Firstly, I just want to say thank you to Writer and Director Alfred Giancarli, for allowing me access to an online screener of his 16 minute, Horror/Thriller short called “Don’t Despair”. The film centers on people with an addiction to collections. William and Rachel (played by Kevin Reed and Erin Etheridge), have been conversing through an online forum for collectors. They decide to meet each other for the first time and swap items for their particular collections, which in this case involves memorabilia and trophys of a serial killer. Things take a turn for the worse, when Rachel invites William back to her house to see her latest addition. The film also stars Bec Fordyce.

THE GOOD

It’s a cool, old school style poster that reminds me of 2013’s “Big Bad Wolves”. The retro poster always stands out, and it’s a great way to get people interested in the film. Don’t Despair has an interesting concept, in the sense that most of us can relate to a collection of some sort. We all have something we collect or are passionate about it, just so happens that William and Rachel are obsessed with something a little more peculiar than most. Rachel’s cold exterior and child like excitement when it comes to trading items with William is downright creepy. The fixation on having the one of a kind items and everything in mint condition, reminded me of a brilliant indie film called “The Man Who Collected Food” (well worth checking out). The audio is nice and clear and most of the framing and camera work quite intimate, which works for the underlining fanatical theme. There wasn’t a lot of music, but I did enjoy the creepy little three note theme in the beginning. There’s a lot of dialogue in a short space of time and it’s really well written. It’s delivered almost like a theater production. In fact I thought Alfred was indirectly nodding to Shakespeare by calling the lead character William (or am I reaching haha). The acting was solid and the delivery a touch melodramatic, but in a good way. That’s what made me feel like it could have worked well as a small play.

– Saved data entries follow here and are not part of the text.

All results below come from a machine-learned surrogate that estimates what the named method would give; none is a calculation or measurement. Some random noise has been added.

Modelling interstitial Cr with Sn substituting for Ge as its nearest neighbour in SiGe, ordered as zinc blende (the real alloy is random) with ML-estimated HSE06, one finds that the pairing energy (isolated neutral defects minus neutral pair, positive if bound) is 0.2 eV.
Within the ML-estimated r2SCAN approximation, the relaxed work of separation for the Pt(001)-on-X1 oxyorthosilicate-type La2SiO5(100) interface carrying F at an areal density of 12.4 nm^-2 (remark: not checked against measurements) takes the value about 1.0 J/m2.
The relaxed film-substrate work of separation obtained with ML-estimated r2SCAN for the Cr(110)/anti-CdI2-type Ta2C(0001) interface after the addition of Cl impurities at 3.3e14 cm⁻² (remark: not checked against measurements) is 2.5 J/m2.
For an extra F atom between lattice sites sitting between the HfGe film and the Si(110) surface (remark: an idealized interface), ML-estimated r2SCAN gives the interfacial segregation energy as -1.6 eV.
For C40-type TaSi2(11-21) covered first with 13.0 N atoms per square nanometre and then with CuZn(110) (remark: not checked against measurements), the interfacial work of separation at the ML-estimated r2SCAN level of theory is 0.8 J/m².
Our ML-estimated HSE06 estimate of the defect-defect binding energy for an adsorbed B atom as a nearest neighbour of the Al adatom in monolayer MoS2 (remark: all defects neutral) is about 1.7 eV.
Question: For the defect in silicon made by adding a single Zr interstitial to the vacancy-centred S3V cluster (remark: all defects neutral), what is the interstitial trapping energy in ML-estimated HSE06? Answer: 2.6 eV.
Question: For the nearest-neighbour configuration of a single Zr atom replacing Ge and interstitial B in SiGe, what is the pair dissociation energy (energy needed to split the neutral pair into isolated neutral defects) in ML-estimated HSE06? Answer: 1.7 eV.
For an interstitial Ru atom bound to a monovacancy with one Se substituted in its first shell in germanium, we find the ML-estimated HSE06 sequential binding energy (energy with which the preformed neutral cluster holds one further neutral interstitial) to be 2.9 eV.
This section concerns an extra Cl atom between lattice sites and the Mo interstitial on neighbouring sites in rutile GeO2 (remark: all defects neutral), whose pairwise binding energy in ML-estimated HSE06 is 3.2 eV.
For a system consisting of Ba substituting for Si and a single Hf interstitial in adjacent positions in the silicon lattice, the ML-estimated HSE06 neutral complex binding energy is 2.7 eV.
For a single C atom replacing Ge at the interface of Ge(001) with an overlayer of Y (remark: an idealized interface), the dopant segregation energy (best interface site relative to the semiconductor interior, negative if the interface is preferred) at the ML-estimated r2SCAN level of theory is -1.58 eV.
Turning to C at an interstitial site held at the Zn2V cluster in Si (Fd-3m), the ML-estimated HSE06 interstitial binding energy (relative to the existing neutral cluster and a distant neutral interstitial, positive if bound) amounts to 4.49 eV.
Evaluating the incremental binding energy (separate cluster and interstitial minus the combined complex, all neutral) for Ge (Fd-3m) containing one Na atom in an interstitial position attached to a vacancy with four Zn on neighbouring lattice sites with ML-estimated HSE06 gives 2.32 eV.
The value we adopt for the ML-estimated r2SCAN relaxed separation energy per unit area of Cr(110) in contact with NbN(001) (rock salt structure) across an interface containing S at 0.10 monolayer coverage (remark: not checked against measurements) is 1.8 J/m2.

Erin and Bec sharing a scene together

Erin and Bec sharing a scene together

THE BAD

16 minutes isn’t much time to pick something apart or look for issues, but I nearly always find something to pick on (haha). Other than the inconsistencies in relation to going in and out of focus during the handheld shots outside Rachel’s house, the technical aspects were all fine. I found shots of the street, and the town with which the film opens to be unnecessary. The establishing shots should have been cut. If for no other reason than it clearly foreshadows the ending, and consequently doesn’t have the same impact when that final revelation surfaces. Personally, I would have come down over the top of the restaurant or bar (whatever it was), through the roof and down to eye level as the camera holds on these two characters sitting in a booth (but hey that’s just me haha).

Don’t Despair is a well made, dark and psychological fueled short film from a first time Director. Most of the attention to detail in the technical aspects is evident from word go, and the performances are solid, taking into account the cast are mostly newcomers. There’s only one or two nit picky things that could have probably been edited or altered, but nothing to dampen the overall enjoyment of this one. Quick shout out to my fellow Aussie Bec Fordyce, love her effects work, and her performance here. Wishing her all the best for future projects, and Thanks again to Alfred and Co!